There’s a bit of an unofficial motto around here at the Butter Pat offices. Three simple words that sum up who we are as people, and as a company, and the kind we like to keep. It might say more about our ethos than any marketing team could make up. And we have a feeling, if you’re cooking on cast iron, you might abide by the maxim, too.
Must. Love. Dogs.
Now, let us start by saying, if you’re into cats, that’s okay, too, but boy, do we love our dogs. By now, especially if you follow us on the internet, you’ve likely seen our three-year-old American water spaniel, beloved bird dog, and unofficial mascot of Butter Pat Industries—Trix. She goes with us everywhere, from the foundry to the food festivals. She sleeps at our feet in the shop (and she’s taken over the bed at home). She gets the pan drippings for dinner if she’s been especially good. And sometimes just because.
Of course, as with most relationships, it hasn’t always been simple. Strong willed and hard headed, as is typical of her breed, she’s frustrated the hell out of us over the years, and we know for a fact we’ve pissed her off, too. Three years and thousands of training hours in, she’s still a work in progress, much like us.
And for everything we’ve taught her, she—observant, intuitive, clever—has gifted us a few of her own invaluable lessons, too. Like diligence, humility, and maybe most of all, patience. That special bond between dog and owner doesn’t just happen the moment they come home. It’s an ever-evolving process of getting to know each other. One that takes time—often years. You have to find out who the dog is. What they like, what they don’t. How they think and feel, which is a lot. How far to push them, and how far they can push you.
All of these nuances matter. After all, it’s a dog’s individuality, and their endless idiosyncrasies, that gives them their humanity, and that makes us choose them as our life partners. We see ourselves in their imperfection, in their striving to be better. Our job is to embrace all of it, and not give up.
Being who we are, we also can’t help but find parallels here between our pups and our cast irons. Like with dogs, you have to learn your pan’s limits. Its heat, its speed, its thin spots, its thicknesses, its warps and all—as well as your own. You have to try and fail and find small successes, like fried eggs, before the big ones, like buttery filets of fish. Because, like we touched on in our last story, where’s the fun in instant reward anyways? We welcome a little resistance, or in Trix’s case, rebellion.

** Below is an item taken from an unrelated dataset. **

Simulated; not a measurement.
{"formula": "HfTi2Ru", "space_group": "Immm", "property": "relaxed structure and formation energy", "method": {"name": "r²SCAN", "program": "dft", "known_error": "On alloys and other crystals with few anions or none in our tests, it missed measured formation enthalpies by 0.05 eV per atom and volumes by 1.5% on average. Its competing phases and elements may have used any of our builds. Put on one zero, their energies agreed within 0.13 meV per atom in nine of ten, but about one magnetic run in fifty ended in another state."}, "notes": ["A learned potential took the relaxation's first steps, and DFT finished it. No distortion of lower symmetry was looked for, except any that an order of spins or orbitals brings, so the crystal may be unstable against one.", "The values with spin–orbit coupling rest on a further run, with no atom moved. All the others leave it out.", "The hull is built from a list of measured and predicted phases of these elements, in the same method. Most of those were relaxed by a learned potential and then loosely by DFT, which in a few left the potential's cell as it was.", "In our tests the cohesive energies of 22 transition metals missed by 0.4 eV per atom on average, and a compound carries its elements' errors in proportion.", "The states at the Fermi level are averaged over about 0.1 eV.", "The formation energy is relative to hcp Hf, ω-Ti (lower in r²SCAN than its usual form) and hcp Ru.", "Our list of phases has no other structure of this formula, so none was compared."], "structure": {"cell": {"a": 3.156, "b": 4.598, "c": 9.363}, "sites": [["Hf", "2a", 0, 0, 0], ["Ti", "4j", 0.5, 0, 0.2753], ["Ru", "2c", 0.5, 0.5, 0]], "relaxed_in": "r²SCAN", "before_relaxation": {"source": "a calculated one from the Alexandria database", "space_group": "Immm", "cell": {"a": 3.157, "b": 4.608, "c": 9.392}, "sites": [["Hf", "2a", 0, 0, 0], ["Ti", "4j", 0.5, 0, 0.2732], ["Ru", "2c", 0.5, 0.5, 0]]}}, "values": {"formation_energy_eV_per_atom": -0.432, "energy_above_hull_meV_per_atom": 6, "cohesive_energy_eV_per_atom": 5.94, "band_gap_eV": 0.0, "states_at_fermi_level_per_eV_per_atom": 1.0, "unenhanced_sommerfeld_coefficient_mJ_per_K2_per_mol_of_atoms": 2.36, "density_g_per_cm3": 9.17, "volume_Å3_per_atom": 16.98, "magnetic_order": "none", "formation_energy_with_spin_orbit_eV_per_atom": -0.437, "band_gap_with_spin_orbit_eV": 0.0, "states_at_fermi_level_with_spin_orbit_per_eV_per_atom": 1.02, "dimensions_of_bonding": 3, "is_polar": false, "nearest_neighbours_Å": {"Ti–Ru": 2.63, "Hf–Ru": 2.79}, "neighbours": {"Hf": "4 Ru at 2.79 Å, 8 Ti (4 at 3.02 and 4 at 3.12 Å) and 2 Hf at 3.16 Å", "Ti": "2 Ru at 2.63 Å, 6 Ti (4 at 2.83 and 2 at 3.16 Å) and 4 Hf (2 at 3.02 and 2 at 3.12 Å)", "Ru": "4 Ti at 2.63 Å, 4 Hf at 2.79 Å and 2 Ru at 3.16 Å"}, "lowest_mixture_of_other_formulas": [{"formula": "HfTi2", "space_group": "P6/mmm", "share_of_atoms": 0.429, "formation_energy_eV_per_atom": -0.017, "structure_is_from": "OQMD"}, {"formula": "Ti3Ru2", "space_group": "I4/mmm", "share_of_atoms": 0.357, "formation_energy_eV_per_atom": -0.688, "structure_is_from": "our own calculations"}, {"formula": "HfRu", "space_group": "Pm-3m", "share_of_atoms": 0.214, "formation_energy_eV_per_atom": -0.864, "structure_is_from": "the Materials Project"}], "energy_above_that_mixture_meV_per_atom": 6}, "notes_on_the_results": {"notes": ["The relaxed crystal is itself among the listed phases, one from Alexandria.", "No lower state came from starting with parallel or opposed spins."]}, "run_times": {"relaxation_and_ground_state": ["The learned potential PET-MAD, first guess at the structure, which DFT may not use (4 atoms): 10 s on 4 vCPUs (Intel Xeon).", "r²SCAN single point, 17 runs: from 7 s (4 atoms, 512 k-points, light settings) to 38 s (8 atoms, 256 k-points, spin-polarised, light settings) on 4 vCPUs (AMD EPYC), summing to 4.7 min.", "r²SCAN relaxation (4 atoms, 540 k-points, 5 steps): 15 s on 4 vCPUs (AMD EPYC).", "r²SCAN relaxation (4 atoms, 3,000 k-points, 6 steps): 17 s on 16 vCPUs (AMD EPYC).", "r²SCAN single point with band energies (4 atoms, 648 k-points, bands at 478 k-points): 18 s on 4 vCPUs (AMD EPYC).", "r²SCAN single point with density of states (4 atoms, 1,944 k-points): 28 s on 4 vCPUs (AMD EPYC).", "r²SCAN+SOC single point with density of states (4 atoms, 1,944 k-points): 23 s on 16 vCPUs (AMD EPYC).", "Together these used 34 vCPU-minutes."]}}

These lines converge in our friend and famed chef David Guas of Bayou Bakery in Arlington, Virginia. Before he lived within the beltway, this multi-generation Louisianan was born in Cajun country—coming up on a cuisine that usually begins with a seemingly simple recipe of flour, fat, and heat. Used to start such nominal dishes as gumbo, béchamel, and étouffée, “roux is a staple of Louisiana cooking,” says David. It also just so happens to be one of the most common dog names in the state, alongside the likes of Boudin and Beignet.
Under the tutelage of his larger-than-life Aunt Boo, David first learned to cook the stuff when he was 14 years old. “At that age, being told you have to sit there and stir something for an hour, you’re like, ‘Are you fucking kidding me?’,” he says with a laugh. Eventually Boo bought him his first cast iron and he slowly perfected his own roux recipe until it looked the way she taught him—like the color of the Bayou after heavy rain.
But slowly is the key word. There was a lot of trial and error, with lessons still learned today. “I always tell people to buy a five-pound bag of flour and a gallon of oil because it might take you a few tries,” he says. “You can’t even do the laundry. You have to commit fully.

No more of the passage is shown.